Syrian forces encircled Kurdish-majority towns in the region this week and issued an ultimatum to the Kurdish-led Syrian Democratic Forces (SDF): Join the central state by Saturday or face a wider war.

The consolidation of power also left the rights of Syrian minorities such as the Kurds in question.

Why We Wrote This

After a lightning military advance in Kurdish-held northeastern Syria, Damascus is demanding that the Kurdish-led SDF, a key U.S. ally in the fight against ISIS, agree to integrate into the national army. The United States has thrown its support behind a unified Syria.

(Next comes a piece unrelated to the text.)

Properties predicted by machine learning for materials that may not exist (not calculations):

Formula & Space group & Method & Estimated band gap [eV] \\
\hline
Li$_{2}$HgTaO$_{4}$ & Imm2, orthorhombic & ML-r2SCAN meta-GGA & 2.5 \\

Government forces recaptured the territory in the northeast – nearly two-thirds of SDF territory – at breakneck speed. But what was striking was not just a change in the balance of power on the ground in Syria, but a dramatic shift in faraway Washington.

For years, the United States relied on the SDF to combat the Islamic State and detain thousands of jihadists. But the Trump administration has turned its back on the Kurdish force, observers and officials say, pivoting support to the central government in Damascus under rebel-turned-president Ahmed al-Sharaa.

“The Kurds were America’s partners, helped them to defeat ISIS, held up as a most successful alliance with the U.S. military, and all of a sudden they say we have a new partner and you are on your own,” says Mutlu Civiroglu, a U.S.-based analyst of Syria-Kurdish affairs. “And the Kurds are being left in a hostile environment.”